Archival Appraisal: Partnering with the Community

Two new partnerships aim to capture, preserve, and disseminate the histories of visible minorities, Indigenous peoples, and Toronto's immigrant construction workers: Home Made Visible (the Regent Park Festival) and the City Builders: An Oral History of Immigrant Construction Workers in Postwar Toronto (Robarts Centre for Canadian Studies).

In these projects, the communities self-select records to represent their histories and CTASC provides archival knowledge and expertise on preservation and access. These records from the community bring a social history approach that democratizes and balances the representation of societal leaders and experts in our repository with the perspective of everyday life.

 

Home Made Visible

home Made Visible, run by the Regent Park Film Festival, invites the community to donate their home movies.
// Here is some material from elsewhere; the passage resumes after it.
Simulation summary

Calculations on a (10-11)-oriented surface of CoFe6 (space group No. 166) with r2SCAN yield a surface energy of 2.77 J/m². Calculations on a (1 0 0)-oriented surface of Pt3Fe13 (space group No. 221) with r2SCAN yield a surface energy of 2.51 J/m². Calculations on a (1 0 4)-oriented surface of In3CuMg4 (space group No. 123) with r2SCAN yield a surface energy of 0.60 J/m². With r2SCAN, we obtain for a (0001)-oriented surface of YLi4As2 (space group No. 166) a surface energy of 0.54 J/m². With r2SCAN, we obtain for the (100) surface of Na6PdF8 (space group Fm-3m) a surface energy of 0.33 J/m². Calculations on a (1 5 0)-oriented surface of beta-tungsten monoboride (space group No. 63) with r2SCAN yield a surface energy of 2.79 J/m². Calculations on a (0 1 0)-oriented surface of AlCdSbTe (space group No. 29) with r2SCAN yield a surface energy of 0.21 J/m². Calculations on a (0001)-oriented surface of Dy2CF2 (space group No. 164) with r²SCAN+rVV10 yield a surface energy of 0.57 J/m². Calculations on a (1 0 0)-oriented surface of RuNbB (space group No. 51) with r2SCAN yield a surface energy of 3.00 J/m². With r²SCAN+rVV10, we obtain for a (1 1 0)-oriented surface of ordered Mg0.25Hg0.75Te (space group No. 215) a surface energy of 0.31 J/m². Calculations on a (1 0 1)-oriented surface of Mo2Sm2C3 (space group No. 12) with r2SCAN yield a surface energy of 1.79 J/m². With r2SCAN, we obtain for a (1 1 1)-oriented surface of Mo7Ti (space group No. 229) a surface energy of 3.23 J/m². Calculations on a (3 1 1)-oriented surface of AlAgCs2Cl6 (space group No. 225) with r2SCAN yield a surface energy of 0.21 J/m². With r2SCAN, we obtain for a (1 1 2)-oriented surface of RhPrGe3 (space group No. 107) a surface energy of 1.03 J/m². With r2SCAN, we obtain for a (10-11)-oriented surface of GdLaO2 (space group No. 166) a surface energy of 1.08 J/m². With r2SCAN, we obtain for a (1 2 0)-oriented surface of RuEuB4 (space group No. 55) a surface energy of 2.33 J/m². Calculations on a (11-21)-oriented surface of Rh6NaAs4 (space group No. 187) with r2SCAN yield a surface energy of 1.37 J/m². Calculations on a (10-14)-oriented surface of rhombohedral C3S (space group No. 160) with r2SCAN yield a surface energy of 1.16 J/m². With r2SCAN, we obtain for a (1 0 1)-oriented surface of perovskite TcCaO3 (remark: may be polar) a surface energy of 1.51 J/m². With r²SCAN+rVV10, we obtain for a (1 1 0)-oriented surface of Mo5Ta6Ti (space group No. 123) a surface energy of 2.96 J/m². Calculations on a (0 0 1)-oriented surface of monoclinic ScSr2SbO6 with r²SCAN+rVV10 yield a surface energy of 1.51 J/m². Calculations on a (1 1 0)-oriented surface of PtTi3 (space group No. 223) with r2SCAN yield a surface energy of 2.28 J/m². Calculations on a (0 0 1)-oriented surface of Au2PdY (space group No. 59) with r2SCAN yield a surface energy of 1.02 J/m². Calculations on a (2 1 0)-oriented surface of LaTeCl (space group No. 62) with r²SCAN+rVV10 yield a surface energy of 0.62 J/m². With r2SCAN, we obtain for a (0 0 1)-oriented surface of Bi3SbO7 (space group No. 63) a surface energy of 0.65 J/m². With r2SCAN, we obtain for a (1 0 0)-oriented surface of InPd5P (space group No. 123) a surface energy of 1.48 J/m². Calculations on the (0001) surface of Sr2Rh12Si7 (space group P-6) with r2SCAN yield a surface energy of 1.74 J/m². Calculations on a (1 -1 2)-oriented surface of Ti3MgLa2Ca2O12 (space group No. 1) with r2SCAN yield a surface energy of 1.28 J/m². Calculations on a (2 1 1)-oriented surface of Ni8Fe (space group No. 139) with r2SCAN yield a surface energy of 2.52 J/m². With r2SCAN, we obtain for the (211) surface of Ta2SbO6F (space group Imma) (remark: perhaps lowered by a distortion) a surface energy of 0.45 J/m². Calculations on a (1 1 1)-oriented surface of ZrNd2CaN4 (space group No. 42) with r2SCAN yield a surface energy of 1.18 J/m². With r2SCAN, we obtain for a (1 0 -1)-oriented surface of trisodium antimonate (space group No. 13) a surface energy of 0.67 J/m².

Artworks by Indigenous and Visible minority filmmakers, alongside digitized clips, will tour across Canada to start conversations on how our diverse histories converge on this land and reimagine the terms in which we shape our shared future.

These home movies will also be made available for future research by housing the analogue footage at the Clara Thomas Archives and Special Collections and uploading the digitized clips to the York Digital Library.

“Our involvement with Home Made Visible aligns with our strategic objectives at York University, especially collaborative community engagement that result in societal benefit. - Joy Kirchner, Dean of Libraries, York University Libraries

 

https://twitter.com/El_Mudenyo/status/921181569322164225

Home Made Visible is one of the 200 exceptional projects funded by the Canada Council for the Arts’ New Chapter program. With this $35M investment, the Council supports the creation and sharing of the arts in communities across Canada.

City Builders: An Oral History of Immigrant Construction Workers in Postwar Toronto

City Builders, launched by the Robarts Centre for Canadian Studies and principal investigator Gilberto Fernandes, aims to educate the general public about the difficult realities experienced by immigrant labourers in the past and improve our understanding about the lives of construction workers, on whose hands and backs Toronto was built.

The project will film oral history interviews, photograph personal records and articles, and conduct research in Toronto's archives (including CTASC!) to produce digital and public history outputs including forty short videos, a 15-minute documentary, a multimedia exhibition, and a website dedicated to Toronto's construction history.

Few studies have looked at the builders (most of which are from the Italian- and Portuguese-Canadian communities) even though Toronto's urban sprawl and planning has been the focus of many research topics. Future researchers can build upon the project's investigation and collection of history as the forty oral history interviews with will be housed at the Clara Thomas Archives and Special Collections.